Hank Green has chosen psychology. This is an interesting choice mainly because, as he pointed out in a preview of the series, psychology is less concrete than his previous subjects.
Hank Green recently posted the first installment of the Psychology series. Though the first video was not particularly educational, that is excusable because Hank Green was attempting to spark interest in psychology and chose to give an introduction to his series rather than start teaching right away.
John Green, on the other hand, has continued in his preferred area, the humanities. He decided to revisit literature. This time, instead of focusing solely on English literature, John Green will discuss classics such as The Odyssey, Hamlet and Oedipus Rex as well as more modern novels such as To Kill a Mockingbird, Slaughterhouse Five and Beloved.
The new Literature series will start on Feb. 27. In hopes that their viewers might read the books to be talked about in the upcoming series before actually watching the videos, the brothers posted the list in early February.

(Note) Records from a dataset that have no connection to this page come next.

Computed values

ordered Sn0.5GeSi1.5N4 (#6), C_N (site 2 of 8), dopant: C, 12.5% | PBEsol (remark: doubtful) | net spin moment of the cell: 0.084 μB | largest spin moment on one atom: 0.026 μB
C, B substituting for C in a sheet, 3.12% B | r²SCAN (remark: doubtful) | net spin moment of the cell: 0.500 μB | largest spin moment on one atom: 0.038 μB
ordered In0.5Ga0.5N (#115), Vac_In^{0}, -0.5% biaxial strain in the (001) plane of the ordered structure, 32-atom supercell | PBEsol | net spin moment of the cell: 3 μB | largest spin moment on one atom: 0.457 μB
alpha-silicon nitride, S_N (site 1 of 4), substituted fraction x = 1/16 | PBE+D3 | net spin moment of the cell: 1 μB | largest spin moment on one atom: 0.320 μB
AlIn2O6Sc (#146), Ti_Sc, substituted fraction x = 1/4 | PBEsol (remark: doubtful) | net spin moment of the cell: 0.481 μB | largest spin moment on one atom: 0.323 μB
beta-yttrium pyrosilicate (#12), Al_Si, substituted fraction x = 1/6 | PBEsol | net spin moment of the cell: 1 μB | largest spin moment on one atom: 0.316 μB
calcite-type aluminum orthoborate, Si_Al, substituted fraction x = 1/8 | r²SCAN | net spin moment of the cell: 1 μB | largest spin moment on one atom: 0.298 μB
CdO3Zn2 (#186), Vac_Cd^{0}, supercell of 36 atoms | PBEsol (remark: doubtful: the moment doesn't fit the electron count, so bands are partly filled on this k-mesh) | net spin moment of the cell: 0.943 μB | largest spin moment on one atom: 0.169 μB
C2CoN2S2 (#12), C_S^{0}, supercell of 28 atoms | rVV10 | net spin moment of the cell: 4 μB | largest spin moment on one atom: 1.272 μB
ZrBr3 (P63/mcm), Ti substituting for Zr, 1 in 6 | SCAN | net spin moment of the cell: 0.731 μB | largest spin moment on one atom: 0.768 μB
wurtzite boron arsenide (#186), Vac_As^{0}, supercell of 36 atoms | PBEsol (remark: doubtful: the moment doesn't fit the electron count, so bands are partly filled on this k-mesh) | net spin moment of the cell: 0.564 μB | largest spin moment on one atom: 0.149 μB
zinc silicate-II, Vac_Si^{0}, supercell of 28 atoms | PBE | net spin moment of the cell: 4 μB | largest spin moment on one atom: 0.840 μB
ordered In0.5Al0.5P0.75As0.25 (#1), Vac_Al^{0} (next to 4 P), +0.5% biaxial strain in the (001) plane of the ordered structure, 32-atom supercell | PBEsol+D3(BJ) (remark: doubtful) | net spin moment of the cell: 0.002 μB | largest spin moment on one atom: 0.001 μB
Cs2ReCl6 (cesium hexachlororhenate) (#225), Vac_Cs^{0}, supercell of 36 atoms | PBE | net spin moment of the cell: 11 μB | largest spin moment on one atom: 2.131 μB
ZrO2 (Pca21), N substituting for O (3-fold site), 12.5% N | PBE | net spin moment of the cell: 1 μB | largest spin moment on one atom: 0.270 μB
Ge3Si3N8 (P-6), neutral N vacancy (next to 2 Ge and 1 Si), 28-atom cell | PBEsol (remark: doubtful) | net spin moment of the cell: 0.333 μB | largest spin moment on one atom: 0.031 μB
HfZr2TiO8 (Pm), neutral Zr vacancy (site 2 of 2), 24-atom cell | PBEsol (remark: doubtful: the moment doesn't fit the electron count, so bands are partly filled on this k-mesh) | net spin moment of the cell: 1.349 μB | largest spin moment on one atom: 0.314 μB
AsMgNa (#129), As_i^{0}, supercell of 48 atoms | r2SCAN+D3(BJ) | net spin moment of the cell: 1 μB | largest spin moment on one atom: 0.158 μB
MgSiO3 (magnesium metasilicate) (#12), Al_Si, dopant: Al, 16.7% | PBE | net spin moment of the cell: 1 μB | largest spin moment on one atom: 0.440 μB
PbCl2 (lead(II) chloride) (#225), Cu_i^{0}, supercell of 24 atoms | r²SCAN | net spin moment of the cell: 0.999 μB | largest spin moment on one atom: 0.241 μB
AlBN2 (#156), Vac_Al^{0}, 36-atom supercell at -1% (0001) epitaxial strain | LDA | net spin moment of the cell: 1.074 μB | largest spin moment on one atom: 0.306 μB
ordered BiSbSe0.5Te2.5 (#8), Vac_Bi^{0} (site 1 of 2), supercell of 30 atoms | LDA (remark: doubtful) | net spin moment of the cell: 0.001 μB | largest spin moment on one atom: 0.000 μB
sulvanite-type copper niobium sulfide, Vac_Nb^{0}, supercell of 32 atoms | optB88-vdW | net spin moment of the cell: 0.998 μB | largest spin moment on one atom: 0.163 μB
CaMgH4 (P21/m), neutral H vacancy (site 3 of 4), 24-atom cell | LDA (remark: doubtful: a missing or small moment may come from starting with too little spin, or none) | net spin moment of the cell: 0.000 μB | largest spin moment on one atom: 0.000 μB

Even though Crash Course is educational, the facts presented are occasionally gross simplifications or wild speculations. This is not, however, a particularly new problem with education in general. Almost any source of information is skewed, even if only slightly.
What makes Crash Course stand out among other independent educational sources is that it acknowledges its limits. Often, the brothers will mention where their information comes from and why this is a good, bad or, in some cases, the only source.
On the whole, the VlogBrothers have managed to make Crash Course a successful YouTube channel. Their most recent video, the last U.S. History installment, already has more than a half million views.
Considering their first video expressed a simple desire to share their love of knowledge while making the viewer an “informed, engaged and productive citizen of the world,” it is probably safe to say that John and Hank Green are well on their way to achieving their goals.
While it is inadvisable to watch many of their videos in one sitting, as they can get rather bothersome, watching one or two at a time might introduce a viewer to new subjects.